Using the forum thread below about PHPSESSID in URLs, explain in one to three sentences why Pyrhel ran the curl command with the "Googlebot" user-agent.

EXTRACT TO READ ->
▼

News:

Wondering if this will always be free?  See why free is better.

Main Menu

PHPSESSID in URL when fetched as crawler

Started by Pyrhel, June 02, 2025, 09:18:57 AM

Previous topic - Next topic

Pyrhel

Hello everyone,

I noticed that the count of blocked pages by robots.txt are getting more and more (currently 200k). I've tried to stop multiple indexing of the same content by the following robots.txt (https://fordbg.com/robots.txt) for years and everything was OK:
User-agent: *
Disallow: /*wap*
Disallow: /*wap2*
Disallow: /*imode*
Disallow: /*action=dlattach*
Disallow: /*action=profile*
Disallow: /*action=calendar*
Disallow: /*action=printpage*
Disallow: /forum/sitemap/
Disallow: /forum/Themes/
Disallow: /tmp/
Disallow: /cron.php
Disallow: /*?PHPSESSID=* <=== IMPORTANT LINE

When I checked one of the blocked urls in google console (https://fordbg.com/forum/index.php?msg=36314) it seemed strange why the crawler marks it as blocked by the robots file, so i did
curl -i -A "Googlebot" https://fordbg.com/forum/index.php?msg=36314 with the following result:
HTTP/1.1 302 Found <=== IMPORTANT LINE
Date: Mon, 02 Jun 2025 13:04:29 GMT
Server: Apache
X-Powered-By: PHP/8.3.21
Expires: Thu, 19 Nov 1981 08:52:00 GMT
Pragma: no-cache
cache-control: private
x-frame-options: DENY
x-xss-protection: 1
x-content-type-options: nosniff
Vary: Accept-Encoding
Set-Cookie: PHPSESSID=pohbhcd0u9sls464kdj4qr49d8; path=/
Strict-Transport-Security: max-age=15552000; includeSubDomains
Upgrade: h2,h2c
Connection: Upgrade
location: https://fordbg.com/forum/index.php?PHPSESSID=pohbhcd0u9sls464kdj4qr49d8;topic=3088.msg36314#msg36314 <=== IMPORTANT LINE
Content-Length: 0
Content-Type: text/html; charset=UTF-8

Here's what's interesting - I'm making a request with a Googlebot user-agent and i'm getting 302 redirect to a PHPSESSID URL.

▲

RECORD EXTRACTS ->
▼

Relaxed structures: Pb2TiSnO6

In Pb2TiSnO6, every Sn atom was replaced by Si, Zr or Hf. Each began in the structure of Pb2TiSnO6, and the atoms and the lattice relaxed within its symmetry.

Pb2TiSnO6 (P4mm), relaxed in r2SCAN (our DFT code):
{"group": "P4mm", "cell": {"a": 4.0, "c": 8.187}, "sites": [["O", "1b", 0.5, 0.5, 0.0225], ["O", "1b", 0.5, 0.5, 0.5036], ["O", "2c", 0, 0.5, 0.2588], ["O", "2c", 0, 0.5, 0.7384], ["Pb", "1a", 0, 0, 0.0672], ["Pb", "1a", 0, 0, 0.5423], ["Sn", "1b", 0.5, 0.5, 0.7787], ["Ti", "1b", 0.5, 0.5, 0.2816]]}

Pb2TiSnO6 (P4mm), relaxed in PBEsol+U (VASP):
{"group": "P4mm", "cell": {"a": 4.006, "c": 8.14}, "sites": [["O", "1b", 0.5, 0.5, 0.0242], ["O", "1b", 0.5, 0.5, 0.5072], ["O", "2c", 0, 0.5, 0.2578], ["O", "2c", 0, 0.5, 0.7373], ["Pb", "1a", 0, 0, 0.0675], ["Pb", "1a", 0, 0, 0.5437], ["Sn", "1b", 0.5, 0.5, 0.7776], ["Ti", "1b", 0.5, 0.5, 0.2796]]}

Pb2TiSnO6 (P4mm), relaxed in mBEEF (VASP):
{"group": "P4mm", "cell": {"a": 4.027, "c": 8.134}, "sites": [["O", "1b", 0.5, 0.5, 0.0228], ["O", "1b", 0.5, 0.5, 0.5031], ["O", "2c", 0, 0.5, 0.2595], ["O", "2c", 0, 0.5, 0.7395], ["Pb", "1a", 0, 0, 0.0685], ["Pb", "1a", 0, 0, 0.5433], ["Sn", "1b", 0.5, 0.5, 0.7755], ["Ti", "1b", 0.5, 0.5, 0.2792]]}

Pb2TiSiO6 (P4/mmm), unstable to distortion according to a learned potential, relaxed in PBEsol+U (VASP):
{"group": "P4/mmm", "cell": {"a": 3.861, "c": 7.515}, "sites": [["O", "2e", 0, 0.5, 0.5], ["O", "2f", 0, 0.5, 0], ["O", "2h", 0.5, 0.5, 0.2696], ["Pb", "2g", 0, 0, 0.2619], ["Si", "1d", 0.5, 0.5, 0.5], ["Ti", "1c", 0.5, 0.5, 0]]}

Pb2TiSiO6 (P4/mmm), unstable to distortion according to a learned potential, relaxed in mBEEF (VASP):
{"group": "P4/mmm", "cell": {"a": 3.87, "c": 7.538}, "sites": [["O", "2e", 0, 0.5, 0.5], ["O", "2f", 0, 0.5, 0], ["O", "2h", 0.5, 0.5, 0.2707], ["Pb", "2g", 0, 0, 0.2623], ["Si", "1d", 0.5, 0.5, 0.5], ["Ti", "1c", 0.5, 0.5, 0]]}

Pb2TiZrO6 (P4mm), relaxed in r2SCAN (our DFT code) (doubtful):
{"group": "P4mm", "cell": {"a": 3.999, "c": 8.562}, "sites": [["O", "1b", 0.5, 0.5, 0.0197], ["O", "1b", 0.5, 0.5, 0.4913], ["O", "2c", 0, 0.5, 0.2537], ["O", "2c", 0, 0.5, 0.7322], ["Pb", "1a", 0, 0, 0.0803], ["Pb", "1a", 0, 0, 0.5501], ["Ti", "1b", 0.5, 0.5, 0.2859], ["Zr", "1b", 0.5, 0.5, 0.7913]]}

Pb2TiZrO6 (P4mm), relaxed in PBEsol+U (VASP):
{"group": "P4mm", "cell": {"a": 4.011, "c": 8.338}, "sites": [["O", "1b", 0.5, 0.5, 0.0236], ["O", "1b", 0.5, 0.5, 0.4997], ["O", "2c", 0, 0.5, 0.2541], ["O", "2c", 0, 0.5, 0.7342], ["Pb", "1a", 0, 0, 0.0755], ["Pb", "1a", 0, 0, 0.5473], ["Ti", "1b", 0.5, 0.5, 0.2817], ["Zr", "1b", 0.5, 0.5, 0.7858]]}

Pb2TiZrO6 (P4mm), relaxed in mBEEF (VASP) (doubtful: it relaxed to a cell whose proportions differ from the given one's by over 8%):
{"group": "P4mm", "cell": {"a": 3.937, "c": 9.265}, "sites": [["O", "1b", 0.5, 0.5, 0.0067], ["O", "1b", 0.5, 0.5, 0.4771], ["O", "2c", 0, 0.5, 0.2491], ["O", "2c", 0, 0.5, 0.7316], ["Pb", "1a", 0, 0, 0.0891], ["Pb", "1a", 0, 0, 0.5641], ["Ti", "1b", 0.5, 0.5, 0.291], ["Zr", "1b", 0.5, 0.5, 0.8009]]}

Pb2TiHfO6 (P4mm), unstable to distortion according to a learned potential, relaxed in r2SCAN (our DFT code) (doubtful):
{"group": "P4mm", "cell": {"a": 4.003, "c": 8.412}, "sites": [["Hf", "1b", 0.5, 0.5, 0.7872], ["O", "1b", 0.5, 0.5, 0.0195], ["O", "1b", 0.5, 0.5, 0.4952], ["O", "2c", 0, 0.5, 0.2548], ["O", "2c", 0, 0.5, 0.7354], ["Pb", "1a", 0, 0, 0.0757], ["Pb", "1a", 0, 0, 0.5479], ["Ti", "1b", 0.5, 0.5, 0.2844]]}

▲

ANSWER BELOW -> Pyrhel had checked one of the blocked URLs in the Google console, https://fordbg.com/forum/index.php?msg=36314. It seemed strange that the crawler marked this URL as blocked by the robots file, so Pyrhel ran the curl command on it.